§ EXERCISE GOAL: From the passage about the man walking along the great walls, list in order every sentence that ends in a question mark or an exclamation point.

Jerusalem had been torn down and the City of Paris, as it had been on St. Bartholomew's Eve, was in the grip of a real estate "subdividers cruel fate. He looked about him sadly. Was his life's work over? Or would he go still higher? What an inscrutable creature Fate was! Why, he was forty-seven! He had not accomplished nearly so much as he had hoped when he had been a young man in Kentucky. He had thought of himself then as a genius....
He walked along the great walls. Plaster elephants still stood on their hind legs, their forelegs in front of them, their trunks uplifted. Bird-beaked deities looked down with a single eye on the inconsequential humans; they themselves lived with the gods.

§ PROVIDED INFORMATION:
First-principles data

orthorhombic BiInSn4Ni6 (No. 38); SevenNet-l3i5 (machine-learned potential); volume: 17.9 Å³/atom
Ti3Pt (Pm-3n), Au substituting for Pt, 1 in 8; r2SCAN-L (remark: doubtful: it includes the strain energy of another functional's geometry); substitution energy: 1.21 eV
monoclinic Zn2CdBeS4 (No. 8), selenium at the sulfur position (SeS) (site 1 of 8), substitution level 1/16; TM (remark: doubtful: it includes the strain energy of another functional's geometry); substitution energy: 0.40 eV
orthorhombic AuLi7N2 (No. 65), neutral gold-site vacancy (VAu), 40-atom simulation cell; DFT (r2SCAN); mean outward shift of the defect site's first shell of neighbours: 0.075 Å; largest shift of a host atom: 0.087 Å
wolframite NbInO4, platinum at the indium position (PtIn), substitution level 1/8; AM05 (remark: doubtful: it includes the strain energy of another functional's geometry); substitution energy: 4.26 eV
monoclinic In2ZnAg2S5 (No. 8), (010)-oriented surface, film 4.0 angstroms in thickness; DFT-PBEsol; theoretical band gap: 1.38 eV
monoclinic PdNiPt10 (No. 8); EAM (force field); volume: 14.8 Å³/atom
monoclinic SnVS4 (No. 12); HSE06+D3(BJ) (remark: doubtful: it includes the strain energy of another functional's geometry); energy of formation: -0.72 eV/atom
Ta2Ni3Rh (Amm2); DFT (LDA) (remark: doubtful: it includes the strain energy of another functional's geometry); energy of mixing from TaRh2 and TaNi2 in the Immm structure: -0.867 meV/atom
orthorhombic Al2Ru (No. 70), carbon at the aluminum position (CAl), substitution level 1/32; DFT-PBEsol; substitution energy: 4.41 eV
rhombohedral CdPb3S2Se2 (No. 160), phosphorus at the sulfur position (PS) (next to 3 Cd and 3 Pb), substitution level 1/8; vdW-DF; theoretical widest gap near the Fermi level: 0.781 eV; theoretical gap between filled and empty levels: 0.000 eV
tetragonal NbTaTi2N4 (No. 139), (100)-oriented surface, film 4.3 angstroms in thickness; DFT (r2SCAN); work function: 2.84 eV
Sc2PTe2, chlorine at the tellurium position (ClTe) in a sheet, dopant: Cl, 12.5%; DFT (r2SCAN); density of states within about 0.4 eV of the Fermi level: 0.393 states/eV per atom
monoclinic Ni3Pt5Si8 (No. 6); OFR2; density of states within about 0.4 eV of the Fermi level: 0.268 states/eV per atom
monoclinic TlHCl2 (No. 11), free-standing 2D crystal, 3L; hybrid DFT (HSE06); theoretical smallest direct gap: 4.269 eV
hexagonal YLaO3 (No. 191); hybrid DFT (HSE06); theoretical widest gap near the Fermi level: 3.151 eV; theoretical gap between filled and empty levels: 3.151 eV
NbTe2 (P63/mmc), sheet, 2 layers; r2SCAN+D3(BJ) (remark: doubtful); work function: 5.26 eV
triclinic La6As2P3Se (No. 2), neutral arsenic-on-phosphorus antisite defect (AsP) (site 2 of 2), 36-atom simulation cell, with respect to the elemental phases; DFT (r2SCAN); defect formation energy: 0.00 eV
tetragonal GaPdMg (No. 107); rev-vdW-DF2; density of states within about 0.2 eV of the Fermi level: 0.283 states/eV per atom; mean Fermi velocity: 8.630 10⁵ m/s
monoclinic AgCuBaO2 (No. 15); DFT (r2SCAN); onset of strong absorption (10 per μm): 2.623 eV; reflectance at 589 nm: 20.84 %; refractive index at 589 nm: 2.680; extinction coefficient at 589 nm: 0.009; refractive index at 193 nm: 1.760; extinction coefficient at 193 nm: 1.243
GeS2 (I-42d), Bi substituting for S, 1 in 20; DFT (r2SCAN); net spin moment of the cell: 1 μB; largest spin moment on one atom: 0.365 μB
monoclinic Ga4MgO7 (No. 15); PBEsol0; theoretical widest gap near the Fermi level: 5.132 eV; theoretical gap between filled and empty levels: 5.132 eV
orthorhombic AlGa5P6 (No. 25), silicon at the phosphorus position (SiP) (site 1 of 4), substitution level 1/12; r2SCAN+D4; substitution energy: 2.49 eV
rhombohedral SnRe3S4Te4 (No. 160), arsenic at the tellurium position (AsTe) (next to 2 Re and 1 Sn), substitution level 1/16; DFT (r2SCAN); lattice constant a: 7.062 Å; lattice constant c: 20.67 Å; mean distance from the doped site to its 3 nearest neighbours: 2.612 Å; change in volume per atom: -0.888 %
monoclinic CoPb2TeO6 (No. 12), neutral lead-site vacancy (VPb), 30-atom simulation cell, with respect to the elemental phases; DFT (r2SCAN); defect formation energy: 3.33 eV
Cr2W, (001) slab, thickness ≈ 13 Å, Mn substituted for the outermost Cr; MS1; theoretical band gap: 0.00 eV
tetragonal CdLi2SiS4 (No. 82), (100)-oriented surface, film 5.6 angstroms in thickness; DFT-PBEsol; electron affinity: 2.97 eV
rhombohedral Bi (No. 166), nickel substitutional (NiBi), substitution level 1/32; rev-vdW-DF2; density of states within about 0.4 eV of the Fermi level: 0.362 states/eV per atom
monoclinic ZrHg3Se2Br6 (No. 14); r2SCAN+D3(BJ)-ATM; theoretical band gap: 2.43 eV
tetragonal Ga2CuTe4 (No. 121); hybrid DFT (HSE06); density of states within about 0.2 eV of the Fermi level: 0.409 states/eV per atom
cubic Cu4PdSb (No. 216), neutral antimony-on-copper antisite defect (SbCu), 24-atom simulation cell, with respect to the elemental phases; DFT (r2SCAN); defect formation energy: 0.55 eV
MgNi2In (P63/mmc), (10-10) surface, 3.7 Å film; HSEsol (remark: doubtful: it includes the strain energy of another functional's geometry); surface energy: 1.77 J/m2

§ TASK OUTPUT:
- Was his life's work over?
- Or would he go still higher?
- What an inscrutable creature Fate was!
- Why, he was forty-seven!